## Try it:
Lines from the top of the entries down to the line with "energy per unit" must be set down exactly as they stand, with both ends retained.

## Records to process:
-------

{"compound": "BaGe(AsO4)2", "space_group": "C2/m", "method": "DFT-r2SCAN", "formation energy [eV atom⁻¹]": -1.89}
{"compound": "Bi₄Sb₂Te₃", "space_group": "P3̄m1, No. 164", "system": "(0001)-oriented surface", "method": "r2SCAN+rVV10", "surface energy per unit area [J/m²]": 0.16}
{"compound": "titanium tantalum aluminum carbide (Ti₃TaAl₂C₂)", "space_group": "P3m1, No. 156", "method": "r2SCAN+rVV10", "G-modulus [GPa]": 132, "elastic modulus [GPa]": 312}
{"compound": "CaFe₂SiC", "space_group": "Cmcm, No. 63", "method": "DFT-r2SCAN", "formation energy [eV atom⁻¹]": -0.15}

We ran r2SCAN+U+rVV10 on LiV<sub>2</sub>O<sub>3</sub>(OH) [P2<sub>1</sub>/m] and found that its maximum local magnetic moment is 1.53 Bohr magnetons and its saturation magnetisation μ_0M_s is 0.64 T.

formula & symmetry & system & functional & computed band-gap energy [eV] & expt. \\
\hline
NiCo6Ge2Si2 & #156 & - & PBEsol+DMFT & 0.0 & - \\
In7Ir2Ca & #139 & - & HSE12s & 0.0 & - \\
InRh2Fe & #123 & - & PBEsol+DMFT & 0.0 & - \\
Pb3SeO6 & #148 & on the lattice of Ba3SeO6 & DFT (r2SCAN) & 1.4 & - \\
C3Se8 & P-1 & at 1 GPa & DFT (LDA) & 1.0 & - \\
AgTeS2 & #31 & -1% biaxial strain in the (010) plane & SCAN+rVV10 & 0.0 & - \\
CoRb2F6 & #225 & -3.6% uniaxial strain along [001] & AM05 & 0.0 & - \\
Ca2CoWO6 & P21/c & no spin & SOGGA & 0.0 & - \\
C4H6 & #12 & - & HSE06+D3(BJ) & 6.1 & - \\
Ga2Li2La3 & #12 & - & hybrid DFT (HSE06) & 0.0 & - \\
monoclinic cadmium metasilicate & - & -1% uniaxial strain along [010] & HSEsol & 4.3 & unstrained CdSiO3 (P21/c): band gap = 5.1 eV (powder, 10 K, synchrotron UV-VUV luminescence excitation edge) \\
PtMo2S6 & #12 & at 6 GPa & HISS & 0.0 & - \\
Sb3InTe6 & #166 & R-3m order with 17% unlike pairs & N12 & 0.0 & - \\
C6H2B2Cl2O4 & #2 & - & HSE06+D3(BJ) & 4.5 & - \\
silver aluminum sulfide & #33 & -1.5% uniaxial strain along [001] & DFT (PBEsol) & 2.0 & unstrained AgAlS2 (I-42d): band gap = 3.13 eV (single crystal, room-temperature gap) \\
Ga7P6Sb & #8 & - & DFT (r2SCAN) & 1.1 & - \\
AuCuNi2Se8 & #12 & - & DFT (r2SCAN) & 0.0 & - \\
InAuPd & #107 & -2.25% uniaxial strain along [001] & hybrid DFT (HSE06) & 0.0 & - \\
InHf2N & #166 & -1% uniaxial strain along [11-20] & DFT (r2SCAN) & 0.0 & - \\
orthorhombic perovskite strontium molybdate(IV) & #74 & +1.6% biaxial strain in the (001) plane & DFT (LDA) & 0.0 & - \\
Mg2RbCsSbP & #164 & - & SOGGA & 0.5 & - \\
MnRb3O4 & #121 & at 1 GPa & DD-r2SCANH & 5.7 & - \\
C10H14O4Pt & #2 & -0.5% biaxial strain in the (001) plane & hybrid DFT (HSE06) & 3.5 & - \\
Cr2Mg2O7 & #12 & spins 120° spiral & DFT (LDA) & 0.3 & - \\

Simulation summary

Compound, Space group, System, Functional, Volume [Å³ per atom], lab value
Mn₃Ge, "Pm3̄n, #223", -, GGA-PBEsol, 11.1, -
Sn₄Cu₂Pd, "C2/m, #12", -, HSE, 20.1, -
ZnO, Pm-3m, -, r²SCAN, 9.3, ZnO (P63mc): volume = 11.80 Å³/atom (diffraction)
ordered Cs₀.₅K₁.₅S, "Ibam, #72", -, r²SCAN, 36.7, -
HfCu₂SSe₂, "C2/m, #12", [010] axis strained uniaxially by -1.2%, HSE, 20.3, -
IrRu₂Ti₃, "I4/mmm, #139", "biaxial ε∥ = +2.4%, (001) plane", CHGNet 0.3.0 (machine-learned potential), 15.0, -
RuW₂B₂, "P4/mbm, #127", -, SevenNet-0 (machine-learned potential), 11.3, -
Fe₄UB, "P6/mmm, #191", -, MACE-MPA-0 (machine-learned potential), 12.3, -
First-principles data

CaNi3Zn2 in P6/mmm, No. 191
functional: r²SCAN
zz component of the Ca electric-field-gradient tensor in its principal axis system: 1.08 ×10²¹ V/m²
EFG asymmetry parameter η at the Ca site: 0.00
Ca NQCC (absolute value): 1.06 MHz
highest NQR transition frequency for Ca: 0.228 MHz
zz component of the Ni electric-field-gradient tensor in its principal axis system: -3.06 ×10²¹ V/m²
EFG asymmetry parameter η at the Ni site: 0.16

BaAgP3O9 in P212121
functional: r²SCAN
zz component of the Ag electric-field-gradient tensor in its principal axis system: 6.34 ×10²¹ V/m²
EFG asymmetry parameter η at the Ag site: 0.92
zz component of the Ba electric-field-gradient tensor in its principal axis system: -7.62 ×10²¹ V/m²
EFG asymmetry parameter η at the Ba site: 0.72
Ba NQCC (absolute value): 43.5 MHz
highest NQR transition frequency for Ba: 23.6 MHz

Sc2ZnIn in P4/mmm, No. 123
functional: r²SCAN
zz component of the Sc electric-field-gradient tensor in its principal axis system: 0.43 ×10²¹ V/m²
EFG asymmetry parameter η at the Sc site: 0.00
Sc NQCC (absolute value): 2.28 MHz
highest NQR transition frequency for Sc: 0.489 MHz
zz component of the Zn electric-field-gradient tensor in its principal axis system: 2.67 ×10²¹ V/m²
EFG asymmetry parameter η at the Zn site: 0.00

AgScSi2O6 in C2/c, No. 15
functional: r²SCAN
zz component of the Si electric-field-gradient tensor in its principal axis system: -3.15 ×10²¹ V/m²
EFG asymmetry parameter η at the Si site: 0.13

ScCoNi in Imma, No. 74
functional: r²SCAN
zz component of the Sc electric-field-gradient tensor in its principal axis system: -0.64 ×10²¹ V/m²
EFG asymmetry parameter η at the Sc site: 0.51
Sc NQCC (absolute value): 3.40 MHz
highest NQR transition frequency for Sc: 0.708 MHz
zz component of the Co electric-field-gradient tensor in its principal axis system: -3.00 ×10²¹ V/m²
EFG asymmetry parameter η at the Co site: 0.75

NaCrAsO in Pmma, No. 51
functional: r²SCAN
zz component of the O electric-field-gradient tensor in its principal axis system: -1.88 ×10²¹ V/m²
EFG asymmetry parameter η at the O site: 0.47
O NQCC (absolute value): 1.16 MHz
highest NQR transition frequency for O: 0.335 MHz

Ba2Sn3Ge2 in C2/m, No. 12
functional: r²SCAN
zz component of the Ba electric-field-gradient tensor in its principal axis system: 2.14 ×10²¹ V/m²
EFG asymmetry parameter η at the Ba site: 0.18
Ba NQCC (absolute value): 12.2 MHz
highest NQR transition frequency for Ba: 6.14 MHz
zz component of the Ge electric-field-gradient tensor in its principal axis system: 1.81 ×10²¹ V/m²
EFG asymmetry parameter η at the Ge site: 0.31

Sc3RuPd2Ga3 in P-62m, No. 189
functional: r²SCAN
zz component of the Ga electric-field-gradient tensor in its principal axis system: 5.62 ×10²¹ V/m²
EFG asymmetry parameter η at the Ga site: 0.31
Ga NQCC (absolute value): 23.3 MHz
highest NQR transition frequency for Ga: 11.8 MHz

DFT results

Ag2NiGeS4 (space group P1) by r2SCAN and PBEsol+U -> ε(0) 12.5
Li2CeN2 (space group P-3m1, #164), electron carriers by r2SCAN with spin–orbit coupling (remark: The undoped crystal's own electrons and holes change the coefficient by 10 μV/K or more up to 10¹⁹ per cm³ at 900 K, and the second set's often at heavier doping and lower temperature too. Those values hang on the gap, and on giving electrons and holes the same relaxation time. r2SCAN usually makes a gap too narrow. HSE06 gives these bands a gap of 2.68 eV; The electrons are so heavy that they may hop rather than move in bands, which the calculation assumes) -> thermoelectric power at 900 K and a carrier density of 1e+18 cm⁻³ -23 μV/K, thermoelectric power at 900 K and a carrier density of 1e+19 cm⁻³ -681 μV/K, thermoelectric power at 900 K and a carrier density of 1e+20 cm⁻³ -500 μV/K, thermoelectric power at 900 K and a carrier density of 1e+21 cm⁻³ -301 μV/K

Calculated properties

DFT (r2SCAN) predicts that La2Rh3ZnSb4 [P-4m2] has an atomic volume of 22.1 Å3/atom. DFT (r2SCAN) predicts that monoclinic B2F10GdH [P21/m] has an atomic volume of 11.5 Å3/atom. DFT (r2SCAN) gives orthorhombic KO12P3Zn4 [Pccn] an atomic volume of 13.6 Å3/atom. Experiment gives it a volume of 13.64 Å³/atom (diffraction). DFT (r2SCAN) predicts that triclinic Am3B6O16Si2 [P-1] has an atomic volume of 10.7 Å3/atom. r2SCAN+U gives monoclinic Cs7Fe2O8 [P21/c] an atomic volume of 23.5 Å3/atom. r2SCAN+rVV10 gives orthorhombic CsCuHfSTe2 [Cmcm] an atomic volume of 28.3 Å3/atom. r2SCAN+U gives trigonal Ag2Br9Cs3U [P-3m1] an atomic volume of 36.6 Å3/atom. DFT (r2SCAN) predicts that tetragonal Ag2BiMg2 [P4/mbm] has an atomic volume of 21.1 Å3/atom. DFT (r2SCAN) gives rhombohedral BaPtSi2 [R-3m] an atomic volume of 22.4 Å3/atom. r2SCAN+U+rVV10 predicts that monoclinic Cl6H2V [C2] has an atomic volume of 23.7 Å3/atom. r2SCAN+rVV10 gives CsAg2AuBr8 [P-1] an atomic volume of 31.4 Å3/atom. DFT (r2SCAN) predicts that orthorhombic Ag3MgZn2 [Cmmm] has an atomic volume of 16.2 Å3/atom. DFT (r2SCAN) gives HfGa2Al [I4/mmm] an atomic volume of 16.7 Å3/atom. DFT (r2SCAN) predicts that tetragonal Al3Pt4ScSr2 [P-4m2] has an atomic volume of 20.5 Å3/atom. r2SCAN+rVV10 predicts that 3BS (H2O8Pb4S) has an atomic volume of 15.2 Å3/atom. DFT (r2SCAN) predicts that tetragonal InY2Zr [P4/mmm] has an atomic volume of 27.6 Å3/atom.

tungsten molybdenum oxide WMoO6 (P21), +2.4% biaxial strain in the (001) plane
functional: r²SCAN
calculated lowest direct bandgap: 1.512 eV

ε-FeSi (P213)
functional: HSEsol
remark: doubtful: the step to a band edge, which was taken from another method's bands, may not hold here
calculated lowest direct bandgap: 1.381 eV
expt.: smallest direct gap 0.07 eV (cubic FeSi (B20), single crystal, 7 K, spectroscopic ellipsometry)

Computed values

LaIr3 in R-3m by r2SCAN => maximum ρλ over the transport axes 17.4 ×10⁻¹⁶ Ω m²
Ag2 Al1 Li2 in C2/m, monoclinic by r2SCAN => maximum ρλ over the transport axes 11.9 ×10⁻¹⁶ Ω m²
Ag2 Ba2 Rh1 in C2/m, monoclinic by r2SCAN => maximum ρλ over the transport axes 39.0 ×10⁻¹⁶ Ω m²
As1 Sb2 Te3 Y6 in C2/m, monoclinic by r2SCAN+rVV10 => maximum ρλ over the transport axes 39.5 ×10⁻¹⁶ Ω m²
YScCr2B8 in Pmc21 by r2SCAN => maximum ρλ over the transport axes 284 ×10⁻¹⁶ Ω m², spin polarisation of the current 5 %
Ba1 Pt1 Sb2 in Cmcm, orthorhombic by r2SCAN+rVV10 => maximum ρλ over the transport axes 59.3 ×10⁻¹⁶ Ω m²
Ir3 Y1 Zr2 in P4/mmm, tetragonal by r2SCAN => maximum ρλ over the transport axes 13.2 ×10⁻¹⁶ Ω m²
Al1 Au2 Cu1 Zn1 in P2_1/m, monoclinic by r2SCAN => maximum ρλ over the transport axes 20.7 ×10⁻¹⁶ Ω m²
Ir1 Ni1 Pt6 in I4/mmm, tetragonal by r2SCAN => maximum ρλ over the transport axes 9.74 ×10⁻¹⁶ Ω m², spin polarisation of the current -7 %
Ca3Cu2Ga4 in C2/m by r2SCAN => maximum ρλ over the transport axes 26.0 ×10⁻¹⁶ Ω m²
orthorhombic YPdAl by r2SCAN => maximum ρλ over the transport axes 26.2 ×10⁻¹⁶ Ω m²
Ca2 Pd5 Zn4 in Fmmm, orthorhombic by r2SCAN => maximum ρλ over the transport axes 24.6 ×10⁻¹⁶ Ω m²
Zr3Co2IrGa3 in P-62m by r2SCAN => maximum ρλ over the transport axes 26.1 ×10⁻¹⁶ Ω m²
Ge3 Mg1 Ni4 Sr2 in P-4m2, tetragonal by r2SCAN => maximum ρλ over the transport axes 22.6 ×10⁻¹⁶ Ω m²
Y3NiZn in Fmmm by r2SCAN => maximum ρλ over the transport axes 32.2 ×10⁻¹⁶ Ω m²
As2 Ba1 Pt1 in Cmcm, orthorhombic by r2SCAN => maximum ρλ over the transport axes 56.2 ×10⁻¹⁶ Ω m²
Computed values

ScPd2CuAu6 (Cmmm); r²SCAN; net magnetization 0.00 Bohr magnetons per atom
Zr₂CsCl₉ (P-6m2); PBE; calculated band gap Eg 3.33 eV
BaNaPO₄ (P3m1); HSE06; formation enthalpy -2.73 eV per atom
Lu4Sn3O12 (P-1); r²SCAN; net magnetization 0.00 Bohr magnetons per atom
Co2Si (Pnma); r²SCAN; abs((N_↑ − N_↓)/(N_↑ + N_↓)) at EF 29 %
NiF₃ (R-3); r²SCAN+U; energy of antiparallel relative to parallel spins with identical cell and atomic positions 10.8 meV per magnetic atom; change in E_AFM − EFM per 1% volume expansion 0.41 meV per magnetic atom; volume change on going from antiparallel to parallel spin order 0.14 %; FM/AFM ratio of local magnetic moment magnitudes 1.06
Cs₃SbS₄ (I-43m); r²SCAN+rVV10; atomic volume 36.2 Å³ per atom; vs experimental value: Cs3SbS4 (Pnma): volume 36.21 Å³/atom (298 K, diffraction)
KPdTe (Pmma); r²SCAN+rVV10; atomic volume 30.6 Å³ per atom
BeB₂O₄ (Iba2); HSE06; calculated lowest direct bandgap 8.70 eV
Mn₂Na₇Cl₉F₂ (Immm); r²SCAN+U; atomic volume 21.3 Å³ per atom
elpasolite ScKCs₂Cl₆ (Fm-3m); G0W0 with the Bethe-Salpeter equation (from r²SCAN); calculated optical gap E_opt from G_0W_0 plus the Bethe-Salpeter equation 5.63 eV; energy of the lowest-lying direct excitonic state at the G₀W₀+BSE level 5.64 eV; calculated Eb of the optical-gap exciton 2.07 eV
Mn₂N (P4/nmm); r²SCAN; maximum local moment m_max 3.39 Bohr magnetons; magnetization 0.00 T; abs((N_↑ − N_↓)/(N_↑ + N_↓)) at EF 0.0 %; energy of the lowest non-ferromagnetic order relative to the ferromagnetic state -303.7 meV per magnetic atom; vs experimental value: Mn2N (orthorhombic, Pbcn): ordered moment 1.6 μB (for Mn, 120 K)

Calculated properties

Crystal; Symmetry; Theory; Result
CuGe3As4; Pmn2_1, no. 31; r2SCAN; "average QTAIM atomic volume of Cu 15.9 Å^3; average QTAIM atomic volume of Ge 20.0 Å^3; average QTAIM atomic volume of As 25.9 Å^3"
CrRu2Zn; P4/mmm; r2SCAN; "average QTAIM atomic volume of Cr 9.3 Å^3; average QTAIM atomic volume of Ru 16.1 Å^3; average QTAIM atomic volume of Zn 10.8 Å^3"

-------

## Solved problem:
{"compound": "BaGe(AsO4)2", "space_group": "C2/m", "method": "DFT-r2SCAN", "formation energy [eV atom⁻¹]": -1.89}
{"compound": "Bi₄Sb₂Te₃", "space_group": "P3̄m1, No. 164", "system": "(0001)-oriented surface", "method": "r2SCAN+rVV10", "surface energy per unit area [J/m²]": 0.16}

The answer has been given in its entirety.